I recovered the first 100 pages of his memoir last year, and wanted to share the depiction he reserved for his sister in the worn, typewritten pages, now over twenty years old. It’s the perfect picture of tenacity and steadfastness that my aunt’s presence has served in our lives.
Excerpt from “Twelve Bottles of Scotch” by William Desmond O’Brien:
After my poor mother was carried screaming out the front door of her dream house that my father had bought for her barely a year before, and never came back, the house tottered and fell down around my sister’s ears.
She was fifteen years old at the time and it took her three years and the energy of a Jewish Resistance Fighter to crawl out from under the rubble with a suitcase in one hand and an engagement ring on a finger of the other.
No gladiator ever fought as hard as my sister did. No matador had more courage than she-standing before the bull of my father with my brother and myself behind her wide, protective back. She would remind me of one of those Indians that went into battle with an oath not to run and would stake themselves to the ground before the enemy, determined to win or die on that spot.
In the ancient laws of Ireland, before Christianity came along to enlighten us all, women were given exact and equal status with men in all matters civil and spiritual. This was due to women like my sister.
When Julius Caesar retreated from his campaign in Britannia after smashing armies all over Europe he met his first Gaelic women. These were no dainty, aromatic creatures strumming harps. Nor were they like Cleopatra that came rolling naked out of a Persian rug to land as his feet at age sixteen.
They were naked all right but covered in tattoos and they came hurtling out of the Highland fogs adorned with helmets, broadswords and ten-foot spears that they used to skewer his dumbstruck legions. They chopped heads off, hacked Tribunes to pieces and washed their feminine hands in their enemies’ steaming guts.
The bloodcurdling war cries of Celtic women haunted Caesar every step back to his villas in Rome. Strip my sister’s 20th Century attire, peel away the good Catholic education and the manners of the princess to the manor born and you will find the heart of a Gaelic Warrioress beating in her chest.
My father is befuddled by my sister. He shakes his head over her and ponders her with a platonic wonder. My sister has never lost a single inch of ground in her territorial battles with my father. His oldest child and only daughter confounds him and the reason why escapes his insight only because it is too obvious. In my sister my father met his match.”
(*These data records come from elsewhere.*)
# A fitted model's guesses for possibly hypothetical materials (not simulated directly)

With ML-r2SCAN+rVV10, we obtain for Tb7CaI12 (P21/c, No. 14) a ΔH_f of -1.42 eV atom⁻¹.
Calculations on Sc4AlN4 (I4/m, No. 87) with ML-DFT-r2SCAN yield a ΔH_f of -1.80 eV atom⁻¹.
With ML-r2SCAN+rVV10, we obtain for Rb4OI2 (I4/mmm, No. 139) a ΔH_f of -1.48 eV atom⁻¹.
With ML-r2SCAN+rVV10, we obtain for CaDyO2F (Cmcm, No. 63) a ΔH_f of -3.78 eV atom⁻¹.
With ML-r2SCAN+rVV10, we obtain for Ta6Sn3Te4Ir3Se17 (Cmmm) a ΔH_f of -0.64 eV atom⁻¹.
With ML-DFT-r2SCAN, we obtain for Mg8Sn4Bi (Pm-3m) a ΔH_f of -0.12 eV atom⁻¹.
With ML-DFT-r2SCAN, we obtain for Ca5Pd3 (I4/mcm, No. 140) a ΔH_f of -0.58 eV atom⁻¹.
With ML-r2SCAN+rVV10, we obtain for Sc15Te4AsSe8S2 (Cm, No. 8) a ΔH_f of -1.75 eV atom⁻¹.
With ML-HSEsol, we obtain for Cd2MgAlSi2As5Se (P1) a ΔH_f of -0.41 eV atom⁻¹.
Calculations on MoI2Cl2 (Cmmm, No. 65) with ML-r2SCAN+U+rVV10 yield a ΔH_f of -0.66 eV atom⁻¹.
With ML-optB86b-vdW, we obtain for Sr2Zr2N3 (R-3m) a ΔH_f of -1.39 eV atom⁻¹.
With ML-r2SCAN+rVV10, we obtain for TiGeO4 (I41md, No. 109) a ΔH_f of -2.61 eV atom⁻¹.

It is a sorrow that a little brother, who wrote so admiringly about his sister, could become a villain before his death. But it happens often- the men we love can turn on us, betray us, fail at every turn.
And yet women’s courage demands we look death in the eye before we are done raising our children. It’s standing up to our alcoholic fathers or drug-addicted brothers. It’s leaving abusive marriages, raising children in foreign countries without a penny to our names. It’s demanding a mortgage approval, when the bank has said “No”, it’s speaking out against your abuser when the whole country jeers and calls you a liar. It’s waking up night after heavy night to care for the babies who need to be comforted, and feeding hungry mouths when our own stomachs rumble. It’s living in fear and terror and finding protection in our own quiet ways.
And so it goes, that women keep strong backs and outstretched arms to catch each other when we fall. It’s the community of women, offering up encouragement when all seems lost.
I think it’s the secret to our strength.